What you have to do
Using the personal account below of a trip to Banbury and a lunch at KFC, explain in one sentence why the narrator had to try the Daddy Burger.

Document section
I left this house morning to sign-on in Banbury (I am dole-scum no longer though; I completely signed off). As I was leaving the drive one of the local sprogs got off his tricycle and asked me the usual questions.
“Where ya goin’?” he asked.
“I’m going to Banbury,” I reply.
“Whyyyy?” he droned in that annoying tone that kids specialise in.
“I’ve got an interview there. I have to be going now. Bye!”
He then says something but I can’t quite make it out through his mumbling and yokel accent so I simply say goodbye again.
“Oi, stupid-head!” he shouts at me. I turn round, naturally, only to see him giving me the finger. A four-year old boy giving someone the finger. He’ll go far with that attitude.

For lunch I decided to go to KFC. Word of mouth and sumptuous-looking posters meant that I had to try their new Daddy Burger. I ordered the meal without incident and Tristan and I were able to find a seat without too much trouble. The problem came when I opened the burger box. The bun was cold (straight-out-of-the-fridge cold too), but that’s no big deal. No, what I really had a problem with was the cold, slimy, light pink bacon. This just wouldn’t do. I took it back to the counter.

Source data
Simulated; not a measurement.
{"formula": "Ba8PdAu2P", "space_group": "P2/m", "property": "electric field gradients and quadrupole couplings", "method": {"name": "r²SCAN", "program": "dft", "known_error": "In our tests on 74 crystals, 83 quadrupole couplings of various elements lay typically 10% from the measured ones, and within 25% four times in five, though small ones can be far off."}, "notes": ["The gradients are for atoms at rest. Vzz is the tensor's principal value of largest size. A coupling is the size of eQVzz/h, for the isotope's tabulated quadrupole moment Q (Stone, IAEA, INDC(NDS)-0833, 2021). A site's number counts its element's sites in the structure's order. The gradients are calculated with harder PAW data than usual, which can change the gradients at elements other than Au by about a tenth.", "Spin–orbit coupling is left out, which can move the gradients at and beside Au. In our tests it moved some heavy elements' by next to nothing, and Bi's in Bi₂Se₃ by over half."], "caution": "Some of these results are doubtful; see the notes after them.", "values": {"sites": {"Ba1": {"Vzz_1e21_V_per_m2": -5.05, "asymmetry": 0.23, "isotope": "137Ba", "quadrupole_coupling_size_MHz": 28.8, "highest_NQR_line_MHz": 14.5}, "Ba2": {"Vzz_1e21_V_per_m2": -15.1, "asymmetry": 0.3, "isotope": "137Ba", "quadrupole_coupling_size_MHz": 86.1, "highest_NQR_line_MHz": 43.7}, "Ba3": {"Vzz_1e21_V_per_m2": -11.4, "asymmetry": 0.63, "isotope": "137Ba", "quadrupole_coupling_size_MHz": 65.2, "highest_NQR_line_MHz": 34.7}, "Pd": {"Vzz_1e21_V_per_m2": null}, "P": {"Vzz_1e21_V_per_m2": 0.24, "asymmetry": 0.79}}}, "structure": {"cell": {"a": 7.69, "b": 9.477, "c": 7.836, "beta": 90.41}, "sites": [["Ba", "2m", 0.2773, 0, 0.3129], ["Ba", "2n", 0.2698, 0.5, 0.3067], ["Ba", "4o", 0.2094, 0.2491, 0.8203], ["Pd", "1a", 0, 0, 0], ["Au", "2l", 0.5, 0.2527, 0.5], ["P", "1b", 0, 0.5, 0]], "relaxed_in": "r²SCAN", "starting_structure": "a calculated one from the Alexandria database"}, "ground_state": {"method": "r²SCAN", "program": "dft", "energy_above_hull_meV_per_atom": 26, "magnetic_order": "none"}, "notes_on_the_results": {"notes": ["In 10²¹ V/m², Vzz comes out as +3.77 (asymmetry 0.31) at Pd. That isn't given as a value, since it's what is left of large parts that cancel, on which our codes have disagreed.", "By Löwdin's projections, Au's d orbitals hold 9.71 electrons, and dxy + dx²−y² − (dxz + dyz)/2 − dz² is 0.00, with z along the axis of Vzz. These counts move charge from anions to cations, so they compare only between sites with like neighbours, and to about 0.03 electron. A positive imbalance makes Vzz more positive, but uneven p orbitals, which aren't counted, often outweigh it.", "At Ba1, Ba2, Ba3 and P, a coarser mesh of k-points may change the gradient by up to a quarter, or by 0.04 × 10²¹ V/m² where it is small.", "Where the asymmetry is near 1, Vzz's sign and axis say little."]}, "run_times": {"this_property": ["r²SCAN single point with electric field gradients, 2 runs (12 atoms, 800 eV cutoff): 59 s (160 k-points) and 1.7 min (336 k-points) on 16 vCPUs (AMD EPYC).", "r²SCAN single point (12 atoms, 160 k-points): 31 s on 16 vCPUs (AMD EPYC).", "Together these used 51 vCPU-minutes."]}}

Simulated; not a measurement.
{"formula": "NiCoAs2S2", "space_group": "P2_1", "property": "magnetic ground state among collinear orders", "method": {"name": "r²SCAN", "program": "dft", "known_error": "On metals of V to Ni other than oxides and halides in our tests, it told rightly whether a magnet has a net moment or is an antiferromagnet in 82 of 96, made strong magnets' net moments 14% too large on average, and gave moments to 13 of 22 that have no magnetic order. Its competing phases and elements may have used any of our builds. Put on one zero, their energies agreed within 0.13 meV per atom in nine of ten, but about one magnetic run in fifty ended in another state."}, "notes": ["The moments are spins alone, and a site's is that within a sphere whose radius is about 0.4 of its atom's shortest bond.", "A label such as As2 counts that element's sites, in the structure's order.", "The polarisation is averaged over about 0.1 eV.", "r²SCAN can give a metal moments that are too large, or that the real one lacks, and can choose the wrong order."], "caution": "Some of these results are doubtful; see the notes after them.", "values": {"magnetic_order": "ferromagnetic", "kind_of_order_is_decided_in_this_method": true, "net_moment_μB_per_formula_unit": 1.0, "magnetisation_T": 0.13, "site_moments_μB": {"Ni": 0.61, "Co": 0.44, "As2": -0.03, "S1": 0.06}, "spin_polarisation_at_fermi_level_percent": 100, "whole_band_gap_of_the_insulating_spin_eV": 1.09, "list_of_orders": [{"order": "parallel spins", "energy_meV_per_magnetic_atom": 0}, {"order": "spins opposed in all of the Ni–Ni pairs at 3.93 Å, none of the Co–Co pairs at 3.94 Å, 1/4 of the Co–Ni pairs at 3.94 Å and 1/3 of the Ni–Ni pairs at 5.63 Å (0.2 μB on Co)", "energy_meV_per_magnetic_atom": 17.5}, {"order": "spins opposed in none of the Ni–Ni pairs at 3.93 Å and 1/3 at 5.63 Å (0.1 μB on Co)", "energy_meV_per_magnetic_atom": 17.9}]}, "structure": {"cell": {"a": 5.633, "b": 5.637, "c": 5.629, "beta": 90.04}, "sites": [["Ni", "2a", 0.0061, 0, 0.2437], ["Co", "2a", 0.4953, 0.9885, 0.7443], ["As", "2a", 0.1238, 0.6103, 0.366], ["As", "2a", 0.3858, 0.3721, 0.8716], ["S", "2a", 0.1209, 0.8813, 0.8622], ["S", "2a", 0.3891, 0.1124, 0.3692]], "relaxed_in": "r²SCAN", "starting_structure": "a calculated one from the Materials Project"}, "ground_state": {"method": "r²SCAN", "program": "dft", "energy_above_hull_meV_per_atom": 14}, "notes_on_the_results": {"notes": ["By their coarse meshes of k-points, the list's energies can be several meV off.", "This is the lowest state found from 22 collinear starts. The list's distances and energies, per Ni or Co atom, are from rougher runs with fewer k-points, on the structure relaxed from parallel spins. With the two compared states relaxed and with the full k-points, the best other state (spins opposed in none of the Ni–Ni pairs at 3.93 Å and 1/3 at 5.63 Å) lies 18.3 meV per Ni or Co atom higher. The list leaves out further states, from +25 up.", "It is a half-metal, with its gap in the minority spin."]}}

---

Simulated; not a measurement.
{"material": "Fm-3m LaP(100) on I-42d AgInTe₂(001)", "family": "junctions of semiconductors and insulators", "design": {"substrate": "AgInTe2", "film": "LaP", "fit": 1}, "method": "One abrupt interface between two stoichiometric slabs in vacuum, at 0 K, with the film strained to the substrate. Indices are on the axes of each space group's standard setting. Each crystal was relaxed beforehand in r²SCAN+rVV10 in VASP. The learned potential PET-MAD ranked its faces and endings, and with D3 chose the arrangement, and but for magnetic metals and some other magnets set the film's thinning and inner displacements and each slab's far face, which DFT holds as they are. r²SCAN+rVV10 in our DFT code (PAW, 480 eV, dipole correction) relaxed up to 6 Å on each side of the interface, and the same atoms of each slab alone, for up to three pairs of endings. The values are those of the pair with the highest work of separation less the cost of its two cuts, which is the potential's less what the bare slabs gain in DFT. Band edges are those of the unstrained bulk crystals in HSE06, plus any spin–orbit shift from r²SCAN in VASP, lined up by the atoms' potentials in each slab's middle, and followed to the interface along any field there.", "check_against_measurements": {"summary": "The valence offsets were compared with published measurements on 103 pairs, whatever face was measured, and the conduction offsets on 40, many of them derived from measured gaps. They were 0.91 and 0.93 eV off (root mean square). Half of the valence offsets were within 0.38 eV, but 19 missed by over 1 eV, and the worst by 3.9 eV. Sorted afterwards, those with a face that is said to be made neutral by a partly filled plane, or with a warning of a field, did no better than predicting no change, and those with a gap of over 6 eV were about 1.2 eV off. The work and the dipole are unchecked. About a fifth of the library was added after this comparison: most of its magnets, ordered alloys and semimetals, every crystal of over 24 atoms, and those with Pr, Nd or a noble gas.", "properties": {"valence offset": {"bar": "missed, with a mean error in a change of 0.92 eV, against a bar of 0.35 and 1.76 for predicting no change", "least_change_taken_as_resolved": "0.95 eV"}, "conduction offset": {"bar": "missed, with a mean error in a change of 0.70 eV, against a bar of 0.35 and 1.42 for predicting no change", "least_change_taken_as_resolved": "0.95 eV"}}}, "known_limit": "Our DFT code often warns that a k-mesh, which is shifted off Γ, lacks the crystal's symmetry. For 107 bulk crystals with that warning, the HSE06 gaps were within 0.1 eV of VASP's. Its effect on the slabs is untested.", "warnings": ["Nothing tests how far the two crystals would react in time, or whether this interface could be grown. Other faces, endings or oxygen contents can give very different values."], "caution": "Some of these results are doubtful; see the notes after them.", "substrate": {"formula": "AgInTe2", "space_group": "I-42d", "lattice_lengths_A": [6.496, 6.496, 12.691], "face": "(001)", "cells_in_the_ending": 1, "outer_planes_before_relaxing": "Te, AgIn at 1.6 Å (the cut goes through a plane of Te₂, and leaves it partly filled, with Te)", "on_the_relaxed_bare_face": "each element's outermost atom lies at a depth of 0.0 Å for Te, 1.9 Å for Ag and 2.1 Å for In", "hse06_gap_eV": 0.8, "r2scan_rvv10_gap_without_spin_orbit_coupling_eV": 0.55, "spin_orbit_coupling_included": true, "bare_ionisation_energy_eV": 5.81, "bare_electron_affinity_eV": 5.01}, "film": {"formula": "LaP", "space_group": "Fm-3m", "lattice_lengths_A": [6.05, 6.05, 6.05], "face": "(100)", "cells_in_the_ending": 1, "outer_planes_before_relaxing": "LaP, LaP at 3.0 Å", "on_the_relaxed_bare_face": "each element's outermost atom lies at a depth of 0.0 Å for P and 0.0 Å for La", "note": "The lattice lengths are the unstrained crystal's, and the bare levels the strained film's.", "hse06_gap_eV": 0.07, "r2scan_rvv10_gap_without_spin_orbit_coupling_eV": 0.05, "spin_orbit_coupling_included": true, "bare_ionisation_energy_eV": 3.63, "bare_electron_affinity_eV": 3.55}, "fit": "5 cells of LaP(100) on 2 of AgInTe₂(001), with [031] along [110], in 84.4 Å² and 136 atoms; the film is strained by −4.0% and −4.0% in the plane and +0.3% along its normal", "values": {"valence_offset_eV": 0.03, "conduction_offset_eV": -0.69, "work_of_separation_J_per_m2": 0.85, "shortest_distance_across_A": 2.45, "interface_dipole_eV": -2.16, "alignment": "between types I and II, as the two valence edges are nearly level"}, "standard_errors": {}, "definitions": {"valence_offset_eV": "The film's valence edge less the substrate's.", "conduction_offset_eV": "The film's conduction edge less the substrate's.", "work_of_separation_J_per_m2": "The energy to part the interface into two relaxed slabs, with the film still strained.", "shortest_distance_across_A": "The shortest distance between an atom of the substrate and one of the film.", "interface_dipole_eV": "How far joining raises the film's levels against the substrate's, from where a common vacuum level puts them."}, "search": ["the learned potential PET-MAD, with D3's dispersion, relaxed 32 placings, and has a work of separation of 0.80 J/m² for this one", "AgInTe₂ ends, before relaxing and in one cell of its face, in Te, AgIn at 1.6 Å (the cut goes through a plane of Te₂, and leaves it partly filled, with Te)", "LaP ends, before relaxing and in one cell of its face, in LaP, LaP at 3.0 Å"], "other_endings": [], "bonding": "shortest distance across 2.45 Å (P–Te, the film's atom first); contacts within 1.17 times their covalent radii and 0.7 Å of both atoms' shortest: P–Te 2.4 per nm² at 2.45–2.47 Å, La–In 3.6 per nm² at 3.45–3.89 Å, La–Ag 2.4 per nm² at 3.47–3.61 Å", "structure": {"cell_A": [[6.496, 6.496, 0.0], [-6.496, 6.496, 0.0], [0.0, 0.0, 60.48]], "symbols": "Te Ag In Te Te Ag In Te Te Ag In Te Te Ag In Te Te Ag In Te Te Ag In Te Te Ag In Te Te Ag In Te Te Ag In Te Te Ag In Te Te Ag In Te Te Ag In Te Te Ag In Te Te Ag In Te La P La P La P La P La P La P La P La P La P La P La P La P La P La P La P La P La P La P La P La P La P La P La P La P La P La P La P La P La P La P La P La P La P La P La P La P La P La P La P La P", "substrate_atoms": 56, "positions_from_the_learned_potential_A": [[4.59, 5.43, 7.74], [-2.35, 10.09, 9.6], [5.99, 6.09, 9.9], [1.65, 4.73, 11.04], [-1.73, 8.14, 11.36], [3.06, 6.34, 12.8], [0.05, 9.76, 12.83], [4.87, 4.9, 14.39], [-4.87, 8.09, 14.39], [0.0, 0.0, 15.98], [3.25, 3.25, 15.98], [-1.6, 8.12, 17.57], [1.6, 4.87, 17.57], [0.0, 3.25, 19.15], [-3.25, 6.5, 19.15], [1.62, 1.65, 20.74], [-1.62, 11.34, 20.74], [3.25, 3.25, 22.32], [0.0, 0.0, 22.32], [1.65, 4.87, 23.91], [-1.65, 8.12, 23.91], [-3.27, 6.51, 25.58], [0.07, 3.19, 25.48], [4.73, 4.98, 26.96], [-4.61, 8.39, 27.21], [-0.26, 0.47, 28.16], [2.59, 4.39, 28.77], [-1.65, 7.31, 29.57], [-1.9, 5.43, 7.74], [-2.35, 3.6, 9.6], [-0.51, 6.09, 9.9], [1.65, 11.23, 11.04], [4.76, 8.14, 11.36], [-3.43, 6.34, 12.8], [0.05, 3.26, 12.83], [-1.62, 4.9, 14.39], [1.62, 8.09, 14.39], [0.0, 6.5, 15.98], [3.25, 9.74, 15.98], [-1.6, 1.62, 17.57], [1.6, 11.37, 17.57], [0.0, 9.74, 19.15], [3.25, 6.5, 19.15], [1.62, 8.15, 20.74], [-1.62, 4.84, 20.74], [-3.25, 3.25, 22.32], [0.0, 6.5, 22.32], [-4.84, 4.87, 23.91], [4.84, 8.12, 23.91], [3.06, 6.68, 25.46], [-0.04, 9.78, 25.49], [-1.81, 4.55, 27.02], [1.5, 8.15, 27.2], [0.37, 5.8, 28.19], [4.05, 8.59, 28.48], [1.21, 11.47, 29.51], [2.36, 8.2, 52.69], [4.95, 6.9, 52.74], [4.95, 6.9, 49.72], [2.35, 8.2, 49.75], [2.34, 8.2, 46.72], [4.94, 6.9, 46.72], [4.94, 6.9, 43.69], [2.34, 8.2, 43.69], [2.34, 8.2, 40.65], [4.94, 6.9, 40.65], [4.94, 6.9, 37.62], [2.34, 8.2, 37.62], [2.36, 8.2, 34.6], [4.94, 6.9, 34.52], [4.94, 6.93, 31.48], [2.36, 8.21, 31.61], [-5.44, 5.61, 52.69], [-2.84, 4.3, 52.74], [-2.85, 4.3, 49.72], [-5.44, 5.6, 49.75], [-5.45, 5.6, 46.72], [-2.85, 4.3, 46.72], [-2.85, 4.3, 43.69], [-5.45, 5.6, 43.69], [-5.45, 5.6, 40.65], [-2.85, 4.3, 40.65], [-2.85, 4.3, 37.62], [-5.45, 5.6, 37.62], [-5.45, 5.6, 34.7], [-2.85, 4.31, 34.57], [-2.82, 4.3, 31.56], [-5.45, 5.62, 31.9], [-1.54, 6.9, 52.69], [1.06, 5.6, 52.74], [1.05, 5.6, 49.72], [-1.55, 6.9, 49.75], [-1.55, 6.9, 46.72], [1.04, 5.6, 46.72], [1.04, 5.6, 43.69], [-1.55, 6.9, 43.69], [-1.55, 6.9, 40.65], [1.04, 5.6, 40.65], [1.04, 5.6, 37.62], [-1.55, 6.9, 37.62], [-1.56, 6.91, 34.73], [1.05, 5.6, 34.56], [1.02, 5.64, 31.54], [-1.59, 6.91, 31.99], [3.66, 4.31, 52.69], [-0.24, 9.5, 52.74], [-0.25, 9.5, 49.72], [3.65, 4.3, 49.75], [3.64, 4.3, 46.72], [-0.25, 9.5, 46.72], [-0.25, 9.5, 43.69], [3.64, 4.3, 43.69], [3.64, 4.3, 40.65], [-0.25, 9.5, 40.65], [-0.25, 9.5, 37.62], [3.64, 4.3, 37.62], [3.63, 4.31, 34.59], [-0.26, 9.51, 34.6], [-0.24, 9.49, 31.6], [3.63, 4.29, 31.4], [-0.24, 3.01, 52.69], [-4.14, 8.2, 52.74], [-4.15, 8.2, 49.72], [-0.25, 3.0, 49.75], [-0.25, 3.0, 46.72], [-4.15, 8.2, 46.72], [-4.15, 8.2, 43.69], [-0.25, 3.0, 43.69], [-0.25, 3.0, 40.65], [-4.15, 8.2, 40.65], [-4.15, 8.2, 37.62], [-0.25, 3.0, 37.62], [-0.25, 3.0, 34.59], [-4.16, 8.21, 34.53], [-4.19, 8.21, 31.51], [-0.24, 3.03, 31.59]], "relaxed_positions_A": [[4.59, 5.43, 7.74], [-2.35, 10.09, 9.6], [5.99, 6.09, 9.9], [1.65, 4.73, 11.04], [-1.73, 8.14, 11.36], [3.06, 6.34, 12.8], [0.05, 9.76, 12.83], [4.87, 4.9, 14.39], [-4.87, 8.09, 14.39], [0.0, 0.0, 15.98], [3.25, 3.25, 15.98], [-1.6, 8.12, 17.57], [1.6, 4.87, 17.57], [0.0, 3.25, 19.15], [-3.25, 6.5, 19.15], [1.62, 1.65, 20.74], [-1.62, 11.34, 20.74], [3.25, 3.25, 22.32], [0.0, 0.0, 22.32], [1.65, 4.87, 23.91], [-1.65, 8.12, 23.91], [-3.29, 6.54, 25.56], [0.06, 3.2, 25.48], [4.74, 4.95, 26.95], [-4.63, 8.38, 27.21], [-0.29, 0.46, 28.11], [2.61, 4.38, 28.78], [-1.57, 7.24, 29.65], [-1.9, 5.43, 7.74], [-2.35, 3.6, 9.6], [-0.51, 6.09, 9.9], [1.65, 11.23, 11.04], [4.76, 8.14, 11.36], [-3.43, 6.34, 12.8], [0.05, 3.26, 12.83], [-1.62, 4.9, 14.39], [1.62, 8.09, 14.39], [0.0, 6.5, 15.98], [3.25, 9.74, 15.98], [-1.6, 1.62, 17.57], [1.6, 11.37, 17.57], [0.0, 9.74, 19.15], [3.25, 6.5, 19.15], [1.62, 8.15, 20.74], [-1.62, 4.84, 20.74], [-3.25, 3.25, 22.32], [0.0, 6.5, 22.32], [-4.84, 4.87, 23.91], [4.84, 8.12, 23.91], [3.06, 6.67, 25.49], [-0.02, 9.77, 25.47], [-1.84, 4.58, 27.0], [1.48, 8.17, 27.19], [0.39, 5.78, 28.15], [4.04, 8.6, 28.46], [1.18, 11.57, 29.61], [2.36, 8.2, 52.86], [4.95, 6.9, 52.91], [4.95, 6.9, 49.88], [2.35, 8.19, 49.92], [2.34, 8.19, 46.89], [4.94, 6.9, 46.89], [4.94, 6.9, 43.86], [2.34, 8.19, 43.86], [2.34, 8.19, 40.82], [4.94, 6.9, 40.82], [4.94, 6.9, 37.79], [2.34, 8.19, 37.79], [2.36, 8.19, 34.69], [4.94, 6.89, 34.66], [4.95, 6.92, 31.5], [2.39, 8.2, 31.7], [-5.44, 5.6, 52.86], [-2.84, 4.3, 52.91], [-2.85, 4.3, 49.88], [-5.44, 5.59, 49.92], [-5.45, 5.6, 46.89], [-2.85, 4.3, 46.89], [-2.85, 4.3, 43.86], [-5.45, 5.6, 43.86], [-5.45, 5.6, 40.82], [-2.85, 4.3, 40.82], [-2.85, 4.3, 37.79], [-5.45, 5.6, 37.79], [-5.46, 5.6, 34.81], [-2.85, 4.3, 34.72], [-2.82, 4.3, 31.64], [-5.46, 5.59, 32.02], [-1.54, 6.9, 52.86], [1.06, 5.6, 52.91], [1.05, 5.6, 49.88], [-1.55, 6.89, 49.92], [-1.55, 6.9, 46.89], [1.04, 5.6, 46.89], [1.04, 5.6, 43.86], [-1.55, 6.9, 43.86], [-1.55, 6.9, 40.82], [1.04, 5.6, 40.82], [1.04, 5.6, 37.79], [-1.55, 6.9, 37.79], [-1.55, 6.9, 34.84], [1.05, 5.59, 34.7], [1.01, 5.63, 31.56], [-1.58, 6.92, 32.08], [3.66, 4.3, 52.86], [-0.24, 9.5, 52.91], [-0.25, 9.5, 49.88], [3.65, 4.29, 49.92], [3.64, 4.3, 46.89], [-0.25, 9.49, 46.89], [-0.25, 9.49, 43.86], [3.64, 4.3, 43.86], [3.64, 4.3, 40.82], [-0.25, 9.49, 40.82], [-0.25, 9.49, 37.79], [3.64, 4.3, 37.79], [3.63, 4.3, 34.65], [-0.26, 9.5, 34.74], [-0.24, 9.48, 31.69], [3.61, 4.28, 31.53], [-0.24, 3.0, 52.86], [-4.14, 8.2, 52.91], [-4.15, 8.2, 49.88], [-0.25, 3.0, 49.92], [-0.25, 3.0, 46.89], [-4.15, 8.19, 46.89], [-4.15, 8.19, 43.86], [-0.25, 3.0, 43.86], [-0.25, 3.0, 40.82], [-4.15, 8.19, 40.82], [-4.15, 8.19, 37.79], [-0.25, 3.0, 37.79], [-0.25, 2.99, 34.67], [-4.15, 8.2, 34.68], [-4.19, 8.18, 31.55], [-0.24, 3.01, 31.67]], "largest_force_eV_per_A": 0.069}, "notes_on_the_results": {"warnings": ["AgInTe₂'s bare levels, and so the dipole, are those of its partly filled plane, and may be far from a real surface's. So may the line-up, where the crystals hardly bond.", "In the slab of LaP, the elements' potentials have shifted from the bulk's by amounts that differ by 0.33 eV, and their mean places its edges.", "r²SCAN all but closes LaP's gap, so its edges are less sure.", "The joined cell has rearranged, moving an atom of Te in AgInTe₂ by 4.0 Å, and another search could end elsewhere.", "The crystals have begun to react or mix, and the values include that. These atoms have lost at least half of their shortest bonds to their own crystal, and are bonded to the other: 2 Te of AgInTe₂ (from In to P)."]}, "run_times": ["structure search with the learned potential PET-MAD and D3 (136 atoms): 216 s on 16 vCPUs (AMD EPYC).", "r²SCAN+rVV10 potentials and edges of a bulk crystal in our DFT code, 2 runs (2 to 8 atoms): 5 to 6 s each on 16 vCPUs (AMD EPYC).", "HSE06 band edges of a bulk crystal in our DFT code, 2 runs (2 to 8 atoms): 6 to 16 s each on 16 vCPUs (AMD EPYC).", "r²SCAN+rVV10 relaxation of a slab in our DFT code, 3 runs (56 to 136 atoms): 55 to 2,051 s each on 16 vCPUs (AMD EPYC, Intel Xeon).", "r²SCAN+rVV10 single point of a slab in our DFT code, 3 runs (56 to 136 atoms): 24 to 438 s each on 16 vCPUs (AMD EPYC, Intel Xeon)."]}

Task result
Word of mouth and sumptuous-looking posters meant that the narrator had to try the new Daddy Burger.